_Your objective_.
Answer these questions using the text on Ruby syntax errors.
(a) Which keyword does the error for rb.rb:21 call unexpected?
(b) What message does the fixed code print with puts when user_input == ""?
(c) What did the writer remove after being told that Ruby is space sensitive?

_Document passage_.
Start of Block

Below are the errors correlating by line and syntax error

rb.rb:9: syntax error, unexpected ( arg, expecting keyword_then or ',' or ';' or '\n' when user_input.include? ("s")

rb.rb:11: syntax error, unexpected keyword_when, expecting keyword_end when user_input.include? ("ch") ^

rb.rb:13: syntax error, unexpected keyword_when, expecting keyword_end when user_input == "" ^

rb.rb:15: syntax error, unexpected keyword_when, expecting keyword_end when user_input != "" ^ rb.rb:17: syntax error, unexpected keyword_else, expecting keyword_end

rb.rb:21: syntax error, unexpected keyword_end, expecting end-of-input

BELOW IS THE FIXED CODE THANKS TO @Phlip

empty_string = true

while empty_string do
print "Pleathe enter a thtring: " 
user_input = gets.chomp
user_input.downcase!

  case
    when user_input.include?("s")
        user_input.gsub!(/s/, "th")
        empty_string = false
    when user_input.include?("ch")
        user_input.gsub!(/ch/, "th")
        empty_string = false
    when user_input == ""
        puts "You typed noting! You get nothing sir!"
        empty_string = true
    else
        puts "There are no 's's in your string."
    end

end

puts "Zai jian, #{user_input}"

The issue was the spaces I had after .include?, @Phlip told me Ruby is space sensitive. I removed the white space and it worked. I ran into an issue with the boolean after and fixed that as well. It works as intended now.

End of Block

_Exercise data_.

Start of Block

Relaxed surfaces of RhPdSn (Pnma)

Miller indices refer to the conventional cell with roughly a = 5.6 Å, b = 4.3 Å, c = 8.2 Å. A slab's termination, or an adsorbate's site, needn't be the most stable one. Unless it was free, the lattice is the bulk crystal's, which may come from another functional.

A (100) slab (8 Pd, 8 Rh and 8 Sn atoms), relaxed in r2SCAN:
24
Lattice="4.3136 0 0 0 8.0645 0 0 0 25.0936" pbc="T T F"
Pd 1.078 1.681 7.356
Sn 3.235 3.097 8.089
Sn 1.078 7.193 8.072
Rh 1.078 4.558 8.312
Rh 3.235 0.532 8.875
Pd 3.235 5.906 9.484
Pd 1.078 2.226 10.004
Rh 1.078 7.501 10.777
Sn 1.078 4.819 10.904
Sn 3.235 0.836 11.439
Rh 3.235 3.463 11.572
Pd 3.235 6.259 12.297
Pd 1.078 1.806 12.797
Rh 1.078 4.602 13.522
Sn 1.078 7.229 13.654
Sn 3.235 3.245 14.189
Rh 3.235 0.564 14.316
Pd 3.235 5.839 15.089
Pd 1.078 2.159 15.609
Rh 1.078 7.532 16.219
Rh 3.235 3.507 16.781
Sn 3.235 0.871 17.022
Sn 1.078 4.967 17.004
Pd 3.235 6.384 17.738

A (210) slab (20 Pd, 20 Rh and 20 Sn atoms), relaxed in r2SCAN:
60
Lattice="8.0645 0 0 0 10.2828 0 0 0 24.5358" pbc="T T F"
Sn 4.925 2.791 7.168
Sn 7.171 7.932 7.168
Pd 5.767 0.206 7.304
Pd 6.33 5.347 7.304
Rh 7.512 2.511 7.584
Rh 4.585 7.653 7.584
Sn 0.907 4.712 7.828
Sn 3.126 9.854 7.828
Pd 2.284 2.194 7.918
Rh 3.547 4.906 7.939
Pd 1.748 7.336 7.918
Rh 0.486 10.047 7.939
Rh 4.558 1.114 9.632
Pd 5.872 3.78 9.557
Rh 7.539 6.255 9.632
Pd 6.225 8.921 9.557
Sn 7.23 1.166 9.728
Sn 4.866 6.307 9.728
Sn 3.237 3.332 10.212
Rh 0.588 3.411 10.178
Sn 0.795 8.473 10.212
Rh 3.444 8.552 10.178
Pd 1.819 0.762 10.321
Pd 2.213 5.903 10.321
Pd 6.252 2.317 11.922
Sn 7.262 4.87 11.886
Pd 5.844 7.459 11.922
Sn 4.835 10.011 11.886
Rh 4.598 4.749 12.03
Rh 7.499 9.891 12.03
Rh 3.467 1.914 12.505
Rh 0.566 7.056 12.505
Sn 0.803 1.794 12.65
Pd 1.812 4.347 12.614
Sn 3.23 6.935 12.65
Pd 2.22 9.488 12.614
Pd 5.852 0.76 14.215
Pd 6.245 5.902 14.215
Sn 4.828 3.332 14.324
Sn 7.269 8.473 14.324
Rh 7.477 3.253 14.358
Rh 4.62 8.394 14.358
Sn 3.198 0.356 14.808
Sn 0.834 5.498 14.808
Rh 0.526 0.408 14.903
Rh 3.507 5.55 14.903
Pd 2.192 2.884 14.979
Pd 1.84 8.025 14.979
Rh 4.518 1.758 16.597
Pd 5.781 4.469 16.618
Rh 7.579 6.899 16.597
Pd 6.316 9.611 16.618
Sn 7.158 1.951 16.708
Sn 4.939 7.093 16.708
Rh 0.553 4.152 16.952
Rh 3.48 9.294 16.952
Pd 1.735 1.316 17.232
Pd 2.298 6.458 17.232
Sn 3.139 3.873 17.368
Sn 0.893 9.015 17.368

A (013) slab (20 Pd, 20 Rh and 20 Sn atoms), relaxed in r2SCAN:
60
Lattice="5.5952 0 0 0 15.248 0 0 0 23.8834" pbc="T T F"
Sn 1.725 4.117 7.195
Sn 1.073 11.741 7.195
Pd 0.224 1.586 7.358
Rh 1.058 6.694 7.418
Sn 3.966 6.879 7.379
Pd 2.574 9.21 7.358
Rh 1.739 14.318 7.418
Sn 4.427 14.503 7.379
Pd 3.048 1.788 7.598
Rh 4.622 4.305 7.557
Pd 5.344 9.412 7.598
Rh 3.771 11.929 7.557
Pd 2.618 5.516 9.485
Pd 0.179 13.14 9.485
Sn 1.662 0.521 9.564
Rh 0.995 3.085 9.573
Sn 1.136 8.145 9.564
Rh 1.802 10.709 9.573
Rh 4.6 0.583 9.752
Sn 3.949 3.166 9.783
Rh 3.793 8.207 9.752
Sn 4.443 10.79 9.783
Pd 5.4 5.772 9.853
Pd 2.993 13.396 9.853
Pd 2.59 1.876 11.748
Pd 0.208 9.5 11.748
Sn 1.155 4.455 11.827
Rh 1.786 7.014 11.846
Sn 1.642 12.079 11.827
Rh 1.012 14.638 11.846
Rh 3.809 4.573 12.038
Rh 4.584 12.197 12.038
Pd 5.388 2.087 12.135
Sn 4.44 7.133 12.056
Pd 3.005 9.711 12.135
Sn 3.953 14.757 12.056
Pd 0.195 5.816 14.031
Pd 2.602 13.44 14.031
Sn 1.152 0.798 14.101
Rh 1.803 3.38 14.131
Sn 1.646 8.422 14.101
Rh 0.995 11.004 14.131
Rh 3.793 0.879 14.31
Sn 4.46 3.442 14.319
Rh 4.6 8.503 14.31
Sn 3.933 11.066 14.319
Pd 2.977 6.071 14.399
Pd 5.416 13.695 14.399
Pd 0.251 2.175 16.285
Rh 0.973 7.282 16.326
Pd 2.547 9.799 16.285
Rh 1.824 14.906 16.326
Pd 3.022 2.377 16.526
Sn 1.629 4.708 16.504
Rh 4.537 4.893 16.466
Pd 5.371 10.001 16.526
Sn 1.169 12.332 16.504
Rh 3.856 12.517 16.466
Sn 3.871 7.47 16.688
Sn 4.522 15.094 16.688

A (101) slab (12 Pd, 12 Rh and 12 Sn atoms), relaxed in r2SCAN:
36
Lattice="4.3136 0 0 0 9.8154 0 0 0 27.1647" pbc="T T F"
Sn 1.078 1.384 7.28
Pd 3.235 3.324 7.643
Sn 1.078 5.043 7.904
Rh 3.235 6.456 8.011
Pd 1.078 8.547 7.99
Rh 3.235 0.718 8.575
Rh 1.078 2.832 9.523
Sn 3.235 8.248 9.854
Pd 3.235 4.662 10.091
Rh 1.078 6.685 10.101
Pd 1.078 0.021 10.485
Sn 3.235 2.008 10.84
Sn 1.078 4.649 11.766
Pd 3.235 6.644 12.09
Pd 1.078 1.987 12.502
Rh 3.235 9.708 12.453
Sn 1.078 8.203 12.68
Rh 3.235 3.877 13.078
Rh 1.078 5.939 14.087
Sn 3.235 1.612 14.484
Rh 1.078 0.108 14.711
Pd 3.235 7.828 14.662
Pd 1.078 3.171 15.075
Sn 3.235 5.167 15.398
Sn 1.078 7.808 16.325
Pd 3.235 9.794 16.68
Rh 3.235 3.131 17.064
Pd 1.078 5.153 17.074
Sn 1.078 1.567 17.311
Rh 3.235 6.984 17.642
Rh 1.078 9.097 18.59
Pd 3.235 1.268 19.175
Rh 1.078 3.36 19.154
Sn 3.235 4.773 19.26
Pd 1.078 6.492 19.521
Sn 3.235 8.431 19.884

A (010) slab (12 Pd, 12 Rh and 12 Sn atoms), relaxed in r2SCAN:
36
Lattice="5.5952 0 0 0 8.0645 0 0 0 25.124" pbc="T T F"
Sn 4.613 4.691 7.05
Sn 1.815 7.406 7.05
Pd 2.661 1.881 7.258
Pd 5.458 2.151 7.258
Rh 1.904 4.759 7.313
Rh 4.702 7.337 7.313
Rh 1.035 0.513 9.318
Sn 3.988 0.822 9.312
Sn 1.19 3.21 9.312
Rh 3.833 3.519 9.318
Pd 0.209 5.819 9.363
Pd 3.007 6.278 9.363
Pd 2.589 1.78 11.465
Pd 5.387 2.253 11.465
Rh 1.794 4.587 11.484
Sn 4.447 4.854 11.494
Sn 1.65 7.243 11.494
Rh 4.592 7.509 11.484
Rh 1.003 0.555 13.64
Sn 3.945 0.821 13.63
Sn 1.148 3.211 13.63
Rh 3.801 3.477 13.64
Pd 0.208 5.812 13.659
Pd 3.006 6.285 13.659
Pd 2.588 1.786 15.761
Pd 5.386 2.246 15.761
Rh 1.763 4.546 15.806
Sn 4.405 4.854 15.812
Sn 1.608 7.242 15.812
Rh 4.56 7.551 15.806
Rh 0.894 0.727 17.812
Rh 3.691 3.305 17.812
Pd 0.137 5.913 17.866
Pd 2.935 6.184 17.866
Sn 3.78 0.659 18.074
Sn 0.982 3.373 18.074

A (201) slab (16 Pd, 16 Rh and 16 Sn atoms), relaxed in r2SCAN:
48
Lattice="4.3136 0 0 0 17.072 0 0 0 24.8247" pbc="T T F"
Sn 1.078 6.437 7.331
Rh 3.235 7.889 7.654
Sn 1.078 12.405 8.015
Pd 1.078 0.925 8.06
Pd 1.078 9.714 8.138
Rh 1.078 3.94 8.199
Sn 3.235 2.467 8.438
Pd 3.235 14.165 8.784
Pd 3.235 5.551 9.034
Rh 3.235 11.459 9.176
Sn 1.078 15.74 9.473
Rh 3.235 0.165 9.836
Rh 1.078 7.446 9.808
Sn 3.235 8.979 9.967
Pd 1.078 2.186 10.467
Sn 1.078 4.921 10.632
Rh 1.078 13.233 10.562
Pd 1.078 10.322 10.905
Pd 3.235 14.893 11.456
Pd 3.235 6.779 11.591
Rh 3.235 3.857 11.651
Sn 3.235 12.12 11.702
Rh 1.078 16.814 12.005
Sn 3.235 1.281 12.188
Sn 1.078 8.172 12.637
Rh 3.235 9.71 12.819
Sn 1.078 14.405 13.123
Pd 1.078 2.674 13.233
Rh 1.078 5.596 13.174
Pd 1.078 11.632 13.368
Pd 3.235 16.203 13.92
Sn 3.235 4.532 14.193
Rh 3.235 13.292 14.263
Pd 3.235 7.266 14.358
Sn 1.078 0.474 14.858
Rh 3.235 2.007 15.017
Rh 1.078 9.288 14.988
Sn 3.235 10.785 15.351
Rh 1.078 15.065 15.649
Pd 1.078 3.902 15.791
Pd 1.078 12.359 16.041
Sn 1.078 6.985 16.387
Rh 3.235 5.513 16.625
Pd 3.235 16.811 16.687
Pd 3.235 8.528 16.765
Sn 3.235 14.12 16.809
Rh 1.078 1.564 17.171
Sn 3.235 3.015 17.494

End of Block

_Completed task_.
(a) keyword_end
(b) "You typed noting! You get nothing sir!"
(c) The white space after .include?